Children and grownups in Higashimatsushima, a city in Miyagi Prefecture that was devastated by the tsunami from the March 2011 Great East Japan Earthquake, are now able to read around 1,500 picture books donated by Taro Gomi, a well-known author of children’s books.

The donation was made possible by the efforts of people in Ota Ward, Tokyo, who have been supporting Higashimatsushima since shortly after the disaster struck.

“I was at a loss in the face of the mountain of cardboard boxes,” Mari Murayama, who coordinated the donation, recalled of the day at the end of March last year when she saw the picture books in Gomi’s old house in Tokyo.

Murayama, 52, had hit upon the idea of sending the books to Higashimatsushima several days before Gomi told her that he was looking for somebody to take the books off his hands prior to moving to a new house.

Coincidentally, Gomi was also thinking that his books should be offered to a disaster-hit area once the situation stabilized and local people felt the need for them.

“A very good marriage was done,” said Gomi, who has written more than 400 books, including “Where’s the Fish?” and “Everyone Poops,” over a career that has spanned 40 years.

More than 1,000 residents died in Higashimatsushima and around 74 percent of all of the houses in the city, perched next to the Pacific Ocean, were destroyed or badly damaged by the earthquake and tsunami.

“With 65 percent of the residential areas of our city flooded by water from the tsunami, two out of the five library branches were damaged. A lot of books lent to citizens were also unaccounted for,” said Yoshitaka Kato, a deputy librarian of the Higashimatsushima Public Library.

“That means around 13,000 books, which was equal to 10 percent of all the possessions of our library, disappeared,” Kato, 43, added.

Ota Ward launched its Higashimatsushima support program the month after the disaster struck, when volunteers traveled to the area to help remove mud and do other jobs.

About two years later, Murayama, who works for a library in Ota Ward, had a chance to present books to the city, but she knew she could not do it by herself.

In response to a request from Murayama, Ota Ward provided a room to temporarily store a total of 3,000 donated books and solicited volunteers to sort them.

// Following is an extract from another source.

First-principles data

Calculations on Ti2Ag3Al3 in Pmmm with HSE06 (remark: doubtful: it includes the strain energy of another functional's geometry) yield a heat of formation of -0.1 eV/atom. With MACE-MPA-0 (machine-learned potential), we obtain for CaO$_2$ in C2/c a cell volume per atom of 13 Å³/atom. With HSE06, we obtain for YbNi$_2$As$_2$ in I4/mmm (+1% isotropic strain within the (100) plane) a calculated band gap of 0.0 eV. Calculations on ZnSb$_2$SeSCl$_2$ in Cm with HSE06 (remark: doubtful: it includes the strain energy of another functional's geometry) yield a heat of formation of -0.5 eV/atom. With SCAN, we obtain for ordered PbSe$_{0.5}$Te$_{0.5}$ in Pmn2$_1$ (remark: doubtful: it includes the strain energy of another functional's geometry) a heat of formation of -0.5 eV/atom. Calculations on MnFe$_3$Co$_2$ in Pm with PBEsol yield a heat of formation of 0.1 eV/atom. With SevenNet-0 (machine-learned potential), we obtain for Cs$_2$IrF$_6$ in Fm$\bar{3}$m a heat of formation of -2.2 eV/atom. With PET-OMat-S (machine-learned potential), we obtain for ZrIr$_2$Si in Cmcm (-2.25% isotropic strain within the (010) plane) an E$_{strained}$ − E$_{unstrained}$ of 20.36 meV atom⁻¹ and a mean in-plane stress σ$_∥$ (positive = tensile) of -9.484 GPa. With PET-OMat-S (machine-learned potential), we obtain for MgPdBN in P4/nmm a cell volume per atom of 12 Å³/atom. Calculations on MnCr$_2$GeSe$_6$ in R3 with HSE06 yield a calculated band gap of 0.0 eV. With HSE06, we obtain for MgAu$_2$Ga in Fm$\bar{3}$m (+2.4% isotropic strain within the (001) plane) a density of states within about 0.2 eV of the Fermi energy of 0.218 states/eV per atom. Calculations on V5S4 in I4/m (-1.2% biaxial strain in the (100) plane) with PBEsol yield a density of states within about 0.2 eV of the Fermi energy of 0.598 states/eV per atom, an E$_{strained}$ − E$_{unstrained}$ of 3.133 meV atom⁻¹ and a mean in-plane stress σ$_∥$ (positive = tensile) of -3.023 GPa. With r²SCAN, we obtain for Ti3Ta2NbGe4 in Amm2 (+1% biaxial strain in the (001) plane) an a of 3.532 angstrom, a b of 9.682 angstrom, a cell parameter along the c axis of 9.588 angstrom, a crystallographic density D$_x$ of 9.004 g cm⁻³, a ⟨d$_{NN}$⟩ of 2.581 angstrom and a distance from niobium to the closest atom in its first coordination shell of 2.624 angstrom. Calculations on RbSbTe2 in R3m with WC (remark: doubtful: it includes the strain energy of another functional's geometry) yield a heat of formation of -0.5 eV/atom. Calculations on cubic barium hexafluorostannate in No. 225 (+1.6% biaxial strain in the (111) plane, other dimensions held) with HSE06 yield an average electron effective mass of 0.68 m0. Calculations on C18H10Cl2O2S2 in P21/c with rVV10 yield a hole effective mass m$_h$* harmonically averaged over directions of 2.952 m0. Calculations on CdAg$_3$ in Pm$\bar{3}$m with LDA (VWN) yield a density of states within about 0.2 eV of the Fermi energy of 0.276 states/eV per atom and an average band velocity magnitude at E$_F$ of 12.56 10⁵ m/s. With r²SCAN, we obtain for MgCd$_5$S$_4$Te$_2$ in P3m1 a bulk modulus B of 52 GPa. With PET-OMat-S (machine-learned potential), we obtain for HgZn2SeTe2 in P3m1 a single-crystal elastic constant C44 of 16.47 GPa, a Poisson's ratio ν$_H$ in the Hill approximation of 0.310, a speed of sound (longitudinal, polycrystalline) of 3.245 km/s, an aggregate shear-wave velocity V$_S$ of 1.703 km/s and an elastic Debye temperature θ$_D$ of 182.6 K. With OFR2, we obtain for TiTaV$_2$C$_4$ in C2/m (cell parameters taken from HfTaV$_2$C$_4$) a calculated band gap of 0.0 eV. With MN15-L, we obtain for C3ClN in P21/m an average electron effective mass of 0.92 m0. Calculations on As$_2$S$_2$Se in R$\bar{3}$m (+0.75% isotropic strain within the (0001) plane) with LDA yield an average electron effective mass of 0.17 m0. Calculations on Na2MgCl2Br2 in Cmmm with SevenNet-0+D3(BJ) (machine-learned potential) yield a frequency of the lowest Γ-point optical mode (negative values denote imaginary frequencies) of 69.36 1/cm. With PBEsol, we obtain for AlSr$_2$NbO$_6$ in P4/mmm (remark: doubtful) an average electron effective mass of 0.40 m0.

“Sorting the books was tough, but making lists was even tougher as we really didn’t know how many kinds of books were included,” said Murayama. She instructed the volunteers to make lists of the books provided so that people in Higashimatsushima could easily select what they needed.

As Gomi’s books have been translated into more than 10 languages and published in more than 20 countries, books in various languages, including French, Tamil and Sinhalese, were listed.

A wider range of people, including high school students and evacuees who had moved to Tokyo after being forced to leave Fukushima Prefecture because of the nuclear crisis, joined the volunteers from April through September last year.

“What I kept in my mind was to send books that were in good condition,” said Murayama.

As a result, books in English were selected to be sent to Higashimatsushima, where they could be used in the library and in schools, while Ota City Library gave a home to the others, including those written in languages other than English.

“I am pleased we could contribute to the people in Higashimatsushima even a little by sending very attractive books with brilliant colors,” Murayama said.

Higashimatsushima librarians are distributing the books, which reached the city in September, to library branches, schools and meeting places, and are establishing a special section for Gomi’s books in the libraries.

“It is obvious that children are pleased to read the books given by the famous author that their mothers are familiar with,” said deputy librarian Kato.

“I hope warmth will be nurtured in children if their fathers and mothers read to them books given as warm support,” he added.